I was thinking it should be as "easy" as having 3 instances of the data. And periodically comparing the data bit by bit to see if all 3 are identical. And if there is difference in one of the instances, replace the corrupted file with the file on the other 2 instances.

My question is: Is this a good way to go? And if so, what software/scripts could I use for this?
And would it also be wise to periodically overwrite all the data (resilvering is the term I believe?). How would I go about that?

Thanks in advance. And if you have alternative better ideas, let me know! I'm open to suggestions.
 

DavidWJohnston

Active Member
Sep 30, 2020
242
191
43
There's probably a more "enterprise way" to do this, but one thing that comes to mind is to use PAR2 files like on Usenet.

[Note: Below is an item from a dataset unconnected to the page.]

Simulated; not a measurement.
{"material": "RhGa on diamond(001)", "family": "contacts to diamond", "design": {"semiconductor": "diamond", "face": "(001)", "contact": "RhGa", "termination": null}, "name": "RhGa on diamond(001)", "semiconductor": "diamond", "semiconductor_face": "(001)", "contact": "RhGa", "contact_structure": "relaxed from COD 1540930", "contact_space_group": "Pm-3m", "spin": "none, so any magnetic order is left out", "terminating_element": null, "segregated_element": null, "method": "Periodic cells of alternating semiconductor and contact, each with two interfaces and its own orientation of the contact, which takes the strain. The learned potential PET-MAD chose each cell's endings and arrangement. Our DFT code then relaxed all but the semiconductor's middle in r²SCAN (PAW, 480 eV). A barrier joins r²SCAN's Fermi level to the bulk's HSE06 band edges through the electrostatic potential in that middle, with spin–orbit coupling in the valence edge. It and the interface energy are means of the cell's two interfaces. The interface energy is against the bulk semiconductor and the strained contact, whose strain energy is the learned potential's, at the chemical potentials given, which are in the middle of any range that is left free, and against the pure element for any added atoms. That with no reservoir has each cell at the potentials that favour it least, of those that the two crystals allow. A relaxation has settled once its forces are under 0.12 eV/Å and the next step promises under 0.03 eV, or once they are under 0.35 eV/Å and two steps have gained under 0.03 eV.", "check_against_measurements": {"summary": "This method failed its comparison with measurements on such contacts. Against published hole barriers of 38 contacts on bare or terminated diamond, it was 0.62 eV off (root mean square), and 0.31 eV too high on average. The difference between two contacts or terminations was 0.66 eV off, which ties with the 0.67 eV of predicting none. Compounds and interface energies are unchecked. That comparison came before terminated faces were made to keep their order, and a rerun of most of those cases was no better. The calculated gap is 5.30 eV, against a measured 5.47 (as quoted by Baumann and Nemanich, Journal of Applied Physics 83, 2072, 1998). So these values are this method's, and aren't known to be a real contact's.", "properties": {}}, "notes": ["every interface is clean and at 0 K; the search lets the outer 3 to 4 Å of each crystal mix, which for a reactive metal can take up most or all of the contact, as that may be only 11 Å thick", "the search is short and can miss the lowest arrangement, and the barriers have no image lowering or band bending", "the k-mesh is shifted to leave out the zone's centre, so states at a band's very edge aren't sampled; a negative barrier means that the Fermi level lies in the band, and its size is rough", "VASP supplied the band edges' small steps from the k-mesh to the true extrema, and the spin–orbit shift"], "electron_barrier_eV": 4.57, "hole_barrier_eV": 0.73, "hse06_band_gap_eV": 5.3, "interface_energy_J_per_m2": 4.05, "interface_energy_with_no_reservoir_J_per_m2": 4.05, "values_are": "means over the cells", "cells_without_a_result": 0, "barrier_standard_error_eV": 0.1, "barrier_standard_error_is": "from the 0.14 eV by which such a contact's cells usually scatter", "chemical_potentials_against_the_elements_eV": {"C": 0.0, "Rh": -0.73, "Ga": -0.73}, "cells": [{"contact_face": "(110)", "contact_strains_percent": [2.7, -3.2], "area_angstrom2": 38.0, "formula": "C132Ga21Rh21", "electron_barrier_eV": 4.57, "hole_barrier_eV": 0.72, "interface_energy_J_per_m2": 3.96, "k_mesh": [6, 4, 1], "largest_force_eV_per_angstrom": 0.335, "relaxation_settled": true, "thickest_mixed_layer_angstrom": 0.0, "contact_atoms": 42, "contact_atoms_over_3.6_angstrom_from_the_semiconductors": 30, "structure_from_the_learned_potential": 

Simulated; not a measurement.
{"material": "Ca₅Si₃ on AlGaAs₂(001)", "family": "metallic compounds on III–V and II–VI semiconductors", "design": {"semiconductor": "AlGaAs2", "face": "(001)", "contact": "Ca5Si3"}, "name": "Ca₅Si₃ on AlGaAs₂(001)", "semiconductor": "AlGaAs2", "semiconductor_face": "(001)", "contact": "Ca5Si3", "contact_structure": "relaxed from COD 1525743", "contact_space_group": "I4/mcm", "spin": "none, so any magnetic order is left out", "terminating_element": null, "segregated_element": null, "method": "Periodic cells of alternating semiconductor and contact, each with two interfaces and its own orientation of the contact, which takes the strain. The learned potential PET-MAD chose each cell's endings and arrangement. Our DFT code then relaxed all but the semiconductor's middle in r²SCAN (PAW, 480 eV). A barrier joins r²SCAN's Fermi level to the bulk's HSE06 band edges through the electrostatic potential in that middle, with spin–orbit coupling in the valence edge. It and the interface energy are means of the cell's two interfaces. The interface energy is against the bulk semiconductor and the strained contact, whose strain energy is the learned potential's, at the chemical potentials given, which are in the middle of any range that is left free, and against the pure element for any added atoms. That with no reservoir has each cell at the potentials that favour it least, of those that the two crystals allow with the difference between the two mixed elements held as given. A relaxation has settled once its forces are under 0.12 eV/Å and the next step promises under 0.03 eV, or once they are under 0.35 eV/Å and two steps have gained under 0.03 eV.", "check_against_measurements": {"summary": "This method failed its comparison with measurements on such contacts. Against 47 published barriers of cleanly laid contacts on III–V crystals, nearly all pure metals and two on an antimony-covered face, it was 0.30 eV off (root mean square), and 0.19 eV too low on average. The difference between two contacts on one crystal was 0.22 eV off, which is worse than the 0.17 eV of predicting none, though the difference between two semiconductors under one metal did beat that. These compounds, the ordered alloys and interface energies are unchecked. So these values are this method's, and aren't known to be a real contact's.", "properties": {}}, "notes": ["arsenic's chemical potential is against its layers as r²SCAN relaxed them, which lie much further apart than in grey arsenic", "every interface is clean and at 0 K; the search lets the outer 3 to 4 Å of each crystal mix, which for a reactive metal can take up most or all of the contact, as that may be only 11 Å thick", "the search is short and can miss the lowest arrangement, and the barriers have no image lowering or band bending", "the k-mesh is shifted to leave out the zone's centre, so states at a band's very edge aren't sampled; a negative barrier means that the Fermi level lies in the band, and its size is rough", "VASP supplied the band edges' small steps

It creates verification and repair files that also take up some disk space (adjustable), and can be used to repair a certain amount of corruption in the underlying files. If you store these .PAR2 files as well, you will have a way to un-corrupt them.

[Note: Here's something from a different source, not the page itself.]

(about 80%). These checks, and any counts of repeated searches, are from calculations in our DFT code, another code. The quickest 15 of 28 steps that were searched afresh in both codes had the same outcomes, and their r²SCAN+rVV10 barriers and other energies differed by a mean 0.012 eV (about 1%), and at most 0.04 eV. The other 13 are pending. RPBE has no dispersion term, so can put a state that dispersion binds, as it does a large adsorbed molecule, far too high. The methods' agreement is therefore also counted without it."}, {"for": ["Si₀.₅Ge₀.₅(100), with OH on each dimer's Si and H on its Ge, on alternate sides of the row; site 2; (*Ge)(*GeH)(*Si)Si(OH); bond to *Ge (a back bond)", "Si₀.₅Ge₀.₅(100), with OH on each dimer's Si and H on its Ge, on alternate sides of the row; site 2; (*Ge)(*GeH)(*Si)Si(OH); bond to *Si (a back bond)"], "about": "Plane-wave PAW DFT on slabs in VASP 6.6.1, with no zero-point terms. A learned potential proposed the structures, r²SCAN+rVV10 converged them, and any other method is a single point on those. Where 19 saddles from the same search were set against experiments, mostly for small molecules on silicon and metals, r²SCAN+rVV10's energy from the gas was off by 0.38 eV on average (76% of their mean size), and too low in 18. Against seven measured activation energies of eliminations from silanes, halodisilanes and germanes in the gas, r²SCAN+rVV10 with zero-point terms was off by 0.18 eV on average (8%), and missed our mark on the changes between like reactions (0.28 eV off, or about 100% of their mean size). On those molecules ωB97M-V (7%) and CCSD(T) (5%) met our marks. The highest step of one atom's removal didn't predict the measured activation energies of eight whole etches of Si and SiO₂, and missed our mark. Four of those, all by halogens or their atoms, had a stage for which no path to a stable product was found, and the other four were off by 1.0 eV on average (about 80%). These checks, and any counts of repeated searches, are from calculations in our DFT code, another code. The quickest 15 of 28 steps that were searched afresh in both codes had the same outcomes, and their r²SCAN+rVV10 barriers and other energies differed by a mean 0.012 eV (about 1%), and at most 0.04 eV. The other 13 are pending. RPBE has no dispersion term, so can put a state that dispersion binds, as it does a large adsorbed molecule, far too high. The methods' agreement is therefore also counted without it. A value “on a cluster” is a hybrid's on the slab, corrected to the named method on a cluster that is cut from it, and so isn't independent of that hybrid's."}], "members": [{"member": "4H-SiC(0001), with one OH on each top Si atom; site 1; (*C)₃Si(OH); bond to *C (a back bond)", "note": "Its own record lists a doubt.", "r²SCAN+rVV10": 3.04, "HSE06-D3(BJ)": 2.97, "rev-vdW-DF2": 3.02, "RPBE": 4.13}, {"member": "Si₀.₅Ge₀.₅(100), with OH on each dimer's Si and H on its Ge, on alternate sides of the row; site 2; (*Ge)(*GeH)(*Si)Si(OH); bond to *Ge (a back bond)", "note": "Its path reached no stable product."}, {"member": "Si₀.₅Ge₀.₅(100), with OH on each dimer's Si and H on its Ge, on alternate sides of the row; site 2; (*Ge)(*GeH)(*Si)Si(OH); bond to *Si (a back bond)", "note": "Its own record lists a doubt.", "r²SCAN+rVV10": -0.67, "HSE06-D3(BJ)": -0.63, "rev-vdW-DF2": -0.65, "RPBE": -0.11, "ωB97M-V on a cluster": -0.71}], "agreement": {"margin": 0.03, "all methods but RPBE and ωB97M-V on a cluster": {"on_each_member's_sign": {"agree": 2, "disagree": 0}, "on_each_pair's_order": {"agree": 1, "disagree": 0}}, "all methods": {"on_each_member's_sign": {"agree": 2, "disagree": 0}, "on_each_pair's_order": {"agree": 1, "disagree": 0}}, "HSE06-D3(BJ) against r²SCAN+rVV10": {"on_each_member's_sign": {"agree": 2, "disagree": 0}, "on_each_pair's_order": {"agree": 1, "disagree": 0}, "mean_difference": -0.015, "mean_absolute_difference_as_percent_of_the_mean_size": 3.0, "mean_absolute_difference_in_changes_between_members_as_percent_of_their_mean_size": 3.0}, "rev-vdW-DF2 against r²SCAN+rVV10": {"on_each_member's_sign": {"agree": 2, "disagree": 0}, "on_each_pair's_order": {"agree": 1, "disagree": 0}, "mean_difference": 0.0, "mean_absolute_difference_as_percent_of_the_mean_size": 1.1, "mean_absolute_difference_in_changes_between_members_as_percent_of_their_mean_size": 1.1}, "RPBE against r²SCAN+rVV10": {"on_each_member's_sign": {"agree": 2, "disagree": 0}, "on_each_pair's_order": {"agree": 1, "disagree": 0}, "mean_difference": 0.825, "mean_absolute_difference_as_percent_of_the_mean_size": 44.5, "mean_absolute_difference_in_changes_between_members_as_percent_of_their_mean_size": 14.3}}}]}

Using an SSD would also be a good way to extend the life. Resilvering would probably help HDDs, but not SSDs, I'm not an expert on this topic though. There might be a data recovery person on the forum who could answer better.

Here is some info about PAR2:



 

Stephan

Well-Known Member
Apr 21, 2017
929
706
93
Germany
500 GB isn't that much. Get a 5.25" blu ray writer and some Verbatim BD-R DL 50 GB media. Slimline writers are not the best writers usually. Verbatim media still the most reliable imho. Not many players left. Use The Official ImgBurn Website to write media at 1x speed or whatever is lowest speed supported. Store in dry, cool, dark place. Each disc in its own jewel case preferably.
 

Pete.S.

Member
Feb 6, 2019
56
24
8
If you want to make sure your data is intact and untampered with as you move it between drives and different mediums, you need to generate a checksum on the file level. That is what you see when you download files from reputable sources. It's usually a checksum in the form of SHA-256 file hash. ZFS or RAID can't help you with that.

You can generate checksums on a bunch of files by installing the md5deep package. There you have the sha256deep utility that can both generate and check sha-256 file hashes for you. You can also use the md5deep utility if you want to higher speed.

Use it like this:

First let's create an sha256 file for all files and subdirectories that you can use to compare with:

sha256deep -r /familypics/ > sha256sums

Let's verify that the files have not been tampered with.

sha256deep -rX sha256sums /familypics/


To not have to make copies manually it's better to store the files on a RAID array or ZFS if you prefer that. And then have a backup off-site. Since it's only 500GB it's probably easiest to store it in the cloud somewhere. That way you can have the backup done automatically and not manually. You can use for example rclone to sync your files on the NAS to the cloud.
 
Last edited: